Don Juan’s reply was not without its ironic undertones. In response to Franco’s insinuation that he was out of touch with the situation in Spain, he pointed out that in 13 years of exile, he had learned more than he might living in a palace, where, he said in a pointed reference to life at El Pardo, the atmosphere of adulation so often clouded the vision of the powerful. Regarding their conflicting visions of the international situation, Don Juan pointed out that Franco was one of the very few people in 1943 to believe in the long-term stability of the National-Syndicalist State. He suggested that Franco and his regime would not survive the end of the War. To avoid a stark choice between Francoist totalitarianism and a return to the Republic, Don Juan appealed to the Caudillo’s patriotism to restore the monarchy. Once more, he repeated his argument – an anathema to Franco – that the monarchy was a regime for all Spaniards and how, for that reason, he had always refused Franco’s invitations to express solidarity with the Falange.53 Don Juan’s crystalline letter had all the logic, common sense and patriotism that was lacking in Franco’s convoluted effort. However, the Caudillo was the sitting tenant and he was determined to brazen out the situation, confident that the Allies had too many other things to worry about. His optimism was in part fed by the conviction that the Americans regarded him as a better bet for anti-Communist stability in Spain than either the Republican opposition or Don Juan.
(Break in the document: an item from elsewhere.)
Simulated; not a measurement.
{"formula": "TlPrMo2O8", "space_group": "P4/nnc", "property": "elastic stiffness", "method": {"name": "r²SCAN, from the stresses under strains of about 1% with the atoms relaxed, at 0 K", "program": "our DFT code", "known_error": "In our tests of r²SCAN on semiconductors and insulators without moments, the bulk modulus was typically 6% from the measured one (167 crystals), and the shear modulus 4%, mostly too high (57)."}, "notes": ["The constants are the independent ones, in Voigt's notation, with x along a and y in the plane of a and b.", "The first three moduli are a polycrystal's, as Hill's means of Reuss's and Voigt's bounds, and they give the sound speeds and the Debye temperature. The hydrostatic bulk modulus is a single crystal's, in the limit of zero pressure. The minimum conductivity is Cahill's estimate of what vibrations alone would carry in the same solid fully disordered, at high temperature, and isn't the crystal's.", "An elastically stable crystal can still have unstable vibrations.", "With 4f held in the core, any softening from those electrons' order or their response to a strain is left out. In our tests on 19 such crystals of trivalent lanthanides, eight of them elements, the bulk modulus was typically 4% from the measured one.", "The values leave out spin–orbit coupling.", "The remaining notes are on the crystal's structure and ground state.", "Pr is calculated as trivalent, with its 4f electrons held in the core, so their moment and levels are left out. Its PAW file is pslibrary's, regenerated with an added f projector that was set by agreement with VASP.", "Pr's filled 4f level can really lie above the anions' bands, and narrow the gap greatly.", "The gap in r²SCAN is usually too narrow, unless a real 4f level lies inside it.", "The ground state's values with spin–orbit coupling are our DFT code's without it, plus the changes that VASP finds in r²SCAN, since our DFT code can't add it with our PAW files that hold 4f electrons in the core."], "structure": {"origin_choice": 2, "cell": {"a": 6.312, "c": 9.633}, "sites": [["Tl", "2a", 0.25, 0.25, 0.25], ["Pr", "2b", 0.25, 0.25, 0.75], ["Mo", "4d", 0.25, 0.75, 0], ["O", "16k", 0.0585, 0.6329, 0.1102]], "relaxed_in": "r²SCAN", "starting_structure": "a calculated one from the Materials Project"}, "values": {"bulk_modulus_GPa": 51.3, "shear_modulus_GPa": 27.6, "young_modulus_GPa": 70.1, "poisson_ratio": 0.27, "elastically_stable": true, "elastic_constants_GPa": {"C11": 76.0, "C12": 25.8, "C13": 42.8, "C33": 99.2, "C44": 36.3, "C66": 23.1}, "density_g_per_cm3": 5.76, "hydrostatic_bulk_modulus_GPa": 49.8, "bulk_modulus_bounds_GPa": [49.8, 52.7], "shear_modulus_bounds_GPa": [26.7, 28.5], "universal_anisotropy_index": 0.39, "bulk_over_shear_modulus": 1.86, "young_moduli_along_x_y_z_GPa": [56.6, 56.6, 63.2], "linear_compressibilities_along_x_y_z_per_TPa": [8.76, 8.76, 2.52], "longitudinal_sound_speed_km_per_s": 3.91, "transverse_sound_speed_km_per_s": 2.19, "mean_sound_speed_km_per_s": 2.44, "debye_temperature_K": 288, "minimum_lattice_thermal_conductivity_W_per_m_K": 0.73}, "ground_state": {"method": "r²SCAN", "program": "our DFT code", "energy_above_hull_meV_per_atom": 0, "magnetic_order_without_4f_moments": "none"}, "run_times": {"this_property": ["Our DFT code, r²SCAN relaxation in a fixed cell for the elastic constants, 5 runs (24 atoms, 75 k-points): from 9 s (1 step) to 43 s (6 steps) on 16 vCPUs, summing to 1.9 min."]}}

Despite his virtually limitless confidence in his own superiority over the House of Borbón, and his belief in the legitimacy of his power by dint of the right of conquest, Franco did feel seriously threatened by Don Juan’s so-called Manifesto of Lausanne. This momentous document was issued just as the Caudillo’s faith in Axis victory was finally beginning to ebb. With Pedro Sainz Rodríguez and José María Gil Robles in Portugal, and communication with Switzerland extremely difficult, the Manifesto was drawn up largely by Don Juan himself with the assistance of Eugenio Vegas Latapié. It was a denunciation of the Fascist origins and the totalitarian nature of the regime. Broadcast by the BBC on 19 March 1945, it called upon Franco to withdraw and make way for a moderate, democratic, constitutional monarchy. It infuriated Franco and set in stone his prior determination that Don Juan would never be King of Spain. Only the tiniest handful of monarchists responded to the Manifesto’s call for them to resign their posts in the regime.54 For many monarchists, Francoist stability had come to be worth much more than the uncertainties of a restoration. Fearful that Don Juan’s confidence in Allied support threatened the overthrow of the dictatorship and the possible return of the exiled left, they were not inclined to rally actively to his cause.